9 reasons why most Indians don’t invest in stocks

Indians consider the stock market as a considerably riskier avenue of investment. According to research, only 3% of Indians invest in equities as compared to 55% in the US and 12.7% in China. This can primarily be attributed to the fact that equity investments, when compared to other asset classes, are more volatile and carry a greater level of risk. Some of the other reasons are listed below:

  1. Lack of market knowledge/expertise

Investors avoid the stock market because they have little or no knowledge of it. However, increasingly now, there are several helpful resources online, including financial publications and personal finance platforms where individuals can gain the necessary knowledge to begin investing. 

  1. Investment myths

There have been numerous investment myths going around for a long time. For instance, one needs to be extremely intelligent or lucky to succeed with stocks, or one cannot invest with their judgement. These are myths, and the truth is, anyone can invest in stock markets.

  1. Lack of funds

Investors frequently keep themselves away from the stock market due to a lack of funds. It is a prevalent misconception that investing in stocks requires a large sum of money. However, if you conduct your research and then buy into a company, you can start with an amount as little as Rs. 100.

  1. No adequate support

There were no formal certifications or educational venues to get oneself acquainted with the stock market. Today, with so many online courses available, this challenge too can be overcome. There is also the alternative of consulting a financial expert if one does not have the time to equip themselves with all the required knowledge. 

  1. Lack of patience

Most people feel that it is a place where they can make quick money. Investors who lack patience are more likely to initiate or exit a trade at the wrong time. Such hasty decisions usually work against them. As the adage goes, it’s the time in the market that pays and not ‘timing the market’.

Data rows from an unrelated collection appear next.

Si 6.159 5.332 5.045
Si 3.075 10.662 5.048
Si 9.232 10.66 5.048
Si 3.126 5.372 5.053
Si 1.547 7.945 5.056
Si 4.57 8.026 5.063
Si 6.115 10.684 5.059
Si 4.674 13.346 5.053
Si 7.69 13.265 5.059
Si 1.912 2.88 5.205
Si 7.215 8.276 5.248
Si 0.005 10.15 5.232
C 0.001 5.326 6.935
C 3.095 5.343 6.939
C 6.164 5.334 6.932
C 1.55 7.967 6.94
C 4.585 8 6.946
C 3.075 10.664 6.935
C 6.135 10.691 6.943
C 4.636 13.336 6.938
C 7.687 13.301 6.942
C 1.595 2.697 7.024
C 7.649 8.026 7.039
C 0.005 10.6 7.034
Si 1.542 0.891 7.566
Si 0.006 3.553 7.569
Si 3.133 3.585 7.586
Si 1.556 6.206 7.573
Si 4.622 6.241 7.567
Si 7.7 6.22 7.573
Si 0.003 8.815 7.574
Si 3.067 8.875 7.57
Si 6.096 8.922 7.564
Si 7.68 11.545 7.569
Si 4.616 11.571 7.575
Si 6.178 14.207 7.566
C 6.112 8.916 9.446
C 0.008 3.559 9.453
C 3.131 3.584 9.456
C 1.55 6.207 9.467
C 4.631 6.234 9.464
C 7.694 6.216 9.457
C 0.006 8.83 9.45
C 3.067 8.891 9.466
C 7.695 11.537 9.466
C 1.546 11.553 9.451
C 4.61 11.564 9.468
C 6.177 14.217 9.463
Si 1.583 2.69 10.019
Si 7.655 8.023 10.011
Si 0.004 10.614 10.013

A periodic cell (BiC47Si48, charge +3, net moment 2 μB), relaxed in HSE06:
96
Lattice="0 0 10.0772 9.2335 5.3309 0 0 10.6619 0" pbc="T T T"
Si 0.002 5.329 -0.001
Si 3.094 5.347 0.003
Si 6.158 5.331 0.001
Si 1.546 7.976 0.007
Si 4.597 8.002 0.006
Si 3.078 10.663 -0.001
Si 6.142 10.677 0.006
Si 4.639 13.332 0.003
Si 7.691 13.306 0.007
C 1.601 2.701 1.778
C 7.646 8.027 1.788
C 0.003 10.604 1.79
C 4.629 2.672 1.887
C 0.002 5.324 1.896
C 3.091 5.338 1.887
C 6.164 5.335 1.898
C 1.54 7.986 1.89
C 4.61 8.003 1.89
C 3.073 10.666 1.896
C 6.148 10.666 1.889
C 7.697 13.317 1.89
Si 0.012 1.785 1.985
Si 3.093 1.785 2.481
Si 4.623 4.445 2.51
Si 1.555 4.451 2.482
Si 0.001 7.101 2.512
Si 3.079 7.11 2.503
Si 6.145 7.116 2.488
Si 1.539 9.759 2.487
Si 4.612 9.777 2.512
Si 7.683 9.78 2.487
Si 6.158 12.438 2.503
Si 7.697 15.089 2.489
Bi 9.227 7.103 4.349
C 4.626 4.447 4.409
C 1.566 4.488 4.401
C 3.076 7.111 4.396
C 6.098 7.112 4.407
C 1.567 9.723 4.405
C 4.607 9.776 4.41
C 7.665 9.82 4.405
C 3.132 12.437 4.401
C 6.157 12.434 4.395
C 9.232 12.427 4.411
C 7.67 15.052 4.407
Si 3.127 5.377 5.043
Si 1.55 7.929 5.048
Si 4.551 8.016 5.046
Si 6.102 10.704 5.048
Si 4.682 13.345 5.043
Si 7.679 13.26 5.045
Si 6.148 5.325 5.055
Si 3.084 10.655 5.055
Si 9.232 10.67 5.055
Si 1.968 2.911 5.241
Si 7.279 8.235 5.249
Si 0 10.182 5.251
C 0 5.332 6.925
C 3.088 5.339 6.92
C 6.153 5.328 6.926
C 1.54 7.981 6.926
C 4.603 8.001 6.925
C 3.08 10.66 6.926
C 6.144 10.668 6.926
C 4.63 13.33 6.92
C 7.693 13.311 6.925
C 1.578 2.686 7.004
C 7.646 8.023 7.021
C 0 10.603 7.022
Si 3.15 3.594 7.608
Si 1.546 6.21 7.57
Si 4.623 6.23 7.57
Si 7.67 6.203 7.576
Si 0 8.806 7.618
Si 3.066 8.882 7.571
Si 6.089 8.922 7.617
Si 9.231 8.914 7.573
Si 1.564 11.531 7.573
Si 7.688 11.54 7.571
Si 4.613 11.559 7.57
Si 6.169 14.213 7.57
C 0.003 3.556 9.443
C 7.694 6.218 9.445
C 1.544 11.55 9.443
C 3.13 3.583 9.451
C 1.546 6.207 9.456
C 4.628 6.231 9.456
C 0.002 8.827 9.462
C 3.066 8.887 9.457
C 6.108 8.914 9.461
C 7.691 11.537 9.457
C 4.611 11.561 9.456
C 6.172 14.218 9.456
Si 1.589 2.694 9.989
Si 7.65 8.022 9.994
Si 0.001 10.61 9.995

A periodic cell (BiC47Si48, charge +3), relaxed in DD-RSH-CAM:
96
Lattice="0 0 10.0772 9.2335 5.3309 0 0 10.6619 0" pbc="T T T"
Si 3.1 5.347 0.005
Si 6.159 5.331 0.002
Si 1.548 7.979 0.005
Si 4.6 8.003 0.003
Si 6.147 10.676 0.004
Si 4.643 13.336 0.005
Si 7.693 13.307 0.004
C 1.603 2.702 1.78
C 7.642 8.021 1.783
C 9.23 15.931 1.784
C 0.006 5.323 1.895
C 3.095 5.343 1.887
C 6.164 5.334 1.898
C 1.538 7.991 1.892
C 4.61 8.005 1.886
C 3.075 10.669 1.894
C 6.152 10.66 1.891
C 4.636 13.334 1.888
C 7.699 13.313 1.886
Si 0.012 1.781 1.983
Si 3.1 1.79 2.488
Si 4.624 4.445 2.512
Si 1.563 4.455 2.49
Si 0.001 7.1 2.511
Si 3.079 7.115 2.502
Si 6.14 7.114 2.487
Si 1.534 9.771 2.475
Si 4.611 9.776 2.509
Si 7.691 9.768 2.474
Si 6.161 12.433 2.502
Si 7.692 15.084 2.49
Bi 0.019 1.781 4.365
C 4.62 4.445 4.409
C 1.6 4.529 4.404
C 3.062 7.144 4.394
C 6.064 7.098 4.403
C 7.718 9.736 4.399
C 1.52 9.808 4.399
C 4.6 9.774 4.409
C 3.169 12.449 4.404
C 6.17 12.399 4.394
C 9.226 12.424 4.41
C 7.633 15.013 4.404
Si 3.118 5.392 5.041
Si 4.532 8.021 5.049
Si 7.669 13.24 5.048
Si 4.682 13.332 5.042
Si 0.025 5.327 5.056
Si 6.131 5.312 5.057
Si 1.524 7.948 5.052
Si 3.08 10.685 5.055
Si 6.1 10.676 5.054
Si 1.929 2.902 5.223
Si 7.229 8.185 5.266
Si 9.153 15.51 5.259
C 0.006 5.332 6.925
C 3.095 5.348 6.922
C 6.152 5.327 6.927
C 1.539 7.992 6.924
C 4.605 8.005 6.926
C 3.082 10.665 6.925
C 6.153 10.662 6.924
C 4.64 13.332 6.922
C 7.696 13.309 6.926
C 1.605 2.703 7.024
C 7.659 8.011 7.016
C 9.229 15.945 7.02
Si 0.017 3.579 7.571
Si 3.149 3.594 7.609
Si 1.553 6.21 7.569
Si 4.622 6.23 7.571
Si 7.664 6.197 7.583
Si -0.001 8.807 7.619
Si 3.067 8.89 7.571
Si 6.09 8.921 7.619
Si 1.568 11.549 7.57
Si 7.696 11.537 7.571
Si 4.616 11.564 7.569
Si 6.169 14.211 7.571
C 0.006 3.557 9.443
C 7.694 6.217 9.447
C 1.545 11.552 9.442
C 3.14 3.589 9.456
C 1.55 6.21 9.456
C 4.631 6.234 9.457
C 0.004 8.83 9.459
C 3.068 8.889 9.456
C 6.114 8.912 9.458
C 7.695 11.537 9.456
C 4.616 11.562 9.456
C 6.177 14.218 9.457
Si 1.598 2.698 9.992
Si 7.656 8.02 9.993
Si 0.002 10.612 9.993
Si 0.006 5.329 10.075
Si 3.079 10.666 10.074

A periodic cell (BiC47Si48, charge +2, net moment 1 μB), relaxed in DD-RSH-CAM:
96
Lattice="0 0 10.0772 9.2335 5.3309 0 0 10.6619 0" pbc="T T T"
Si 0.003 5.327 0
Si 3.098 5.345 0.006
Si 6.16 5.332 0.002
Si 1.546 7.976 0.006
Si 4.599 8.004 0.004
Si 3.077 10.665 -0.001
Si 6.143 10.676 0.005
Si 4.64 13.336 0.006
Si 7.693 13.307 0.005
C 1.598 2.699 1.783
C 7.641 8.025 1.785
C 9.232 15.93 1.786
C 0.003 5.323 1.896
C 3.092 5.34 1.888
C 6.164 5.334 1.898
C 1.539 7.986 1.889
C 4.608 8.004 1.887
C 3.073 10.667 1.896
C 6.147 10.665 1.889
C 4.632 13.334 1.888
C 7.697 13.313 1.887
Si 0.004 1.779 2.009
Si 3.095 1.788 2.495
Si 4.622 4.445 2.516
Si 1.558 4.452 2.497
Si 0 7.1 2.515
Si 3.078 7.111 2.509
Si 6.141 7.116 2.494
Si 1.535 9.761 2.489
Si 4.61 9.776 2.514
Si 7.683 9.775 2.488
Si 6.158 12.436 2.509
Si 7.694 15.085 2.496
Bi 0.011 1.777 4.373
C 4.623 4.446 4.411
C 1.597 4.529 4.408
C 3.072 7.126 4.398
C 6.061 7.108 4.407
C 1.555 9.735 4.406
C 4.603 9.777 4.411
C 7.671 9.805 4.405
C 3.172 12.446 4.407
C 6.162 12.42 4.398
C 9.23 12.426 4.412
C 7.643 15.012 4.408
Si 0.012 5.332 5.049
Si 6.143 5.32 5.05
Si 3.121 5.388 5.039
Si 1.543 7.94 5.044
Si 4.543 8.017 5.043
Si 3.08 10.671 5.049
Si 6.106 10.694 5.045
Si 4.683 13.336 5.039
Si 7.672 13.251 5.043
Si 1.921 2.894 5.21
Si 7.278 8.198 5.23
Si 9.193 15.537 5.227
C 0.003 5.331 6.924
C 3.094 5.344 6.924
C 6.154 5.329 6.925
C 1.54 7.984 6.925
C 4.604 8.004 6.926
C 3.08 10.663 6.924
C 6.147 10.667 6.925
C 4.637 13.333 6.923
C 7.695 13.309 6.926
C 1.602 2.701 7.02
C 7.649 8.02 7.015
C 9.231 15.934 7.018
Si 0.011 3.577 7.567
Si 3.144 3.591 7.607
Si 1.551 6.21 7.566
Si 4.623 6.231 7.568
Si 7.672 6.202 7.573
Si 0.001 8.812 7.612
Si 3.067 8.886 7.567
Si 6.096 8.92 7.611
Si 1.563 11.545 7.566
Si 7.692 11.538 7.568
Si 4.615 11.563 7.566
Si 6.17 14.212 7.568
C 0.004 3.556 9.443
C 7.695 6.218 9.445
C 1.544 11.551 9.443
C 3.137 3.587 9.457
C 1.549 6.207 9.457
C 4.631 6.233 9.457
C 0.004 8.827 9.458
C 3.067 8.889 9.457
C 6.11 8.914 9.457
C 7.693 11.536 9.457
C 4.612 11.563 9.456
C 6.176 14.219 9.457
Si 1.593 2.695 9.997
Si 7.652 8.022 9.997
Si 0.002 10.609 9.997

  1. Investing the conventional way

Traditional assets such as bank fixed deposits and gold, when compared to stock markets, provide guaranteed returns, in the long term. People do not have the time to research a stock and make appropriate investments. 

  1. Prior experience

Previous experiences of loss in the stock market hinder future investments. Suppose an investor in the past lost money in the stock market due to bad investments, they are likely to avoid future investments. Rather than investigating the reasons for failure, the investor will prefer to stay away and make other investments.

  1. Lack of risk appetite or risk tolerance

Indians are essentially a close-knit society, where many family members depend on a single earning member. This impacts an investor’s risk appetite and tolerance, and they may not want to put their earnings into instruments where capital appreciation is not guaranteed.

  1. Financial security of investments

Due to scams, people are dissuaded by stock markets and remain wary of market investments. However, the Securities and Exchange Board of India (SEBI) has emerged as a strong market regulator, and scams have been brought under control.


There is a significant gap between Indian stock markets and Indian investors today due to the reasons mentioned above. However, with the right resources, and some patience, anyone can find investing in stock markets fruitful. In fact, the country has been seeing a shift lately. As per SBI’s recent report, ‘‘The number of individual investors in the market has increased by a whopping 142 lakh in FY21.’’ The percentage of population investing in stock market in India is rising. And with the right guidance, you too can be one of them and tap into the stock market’s vast potential.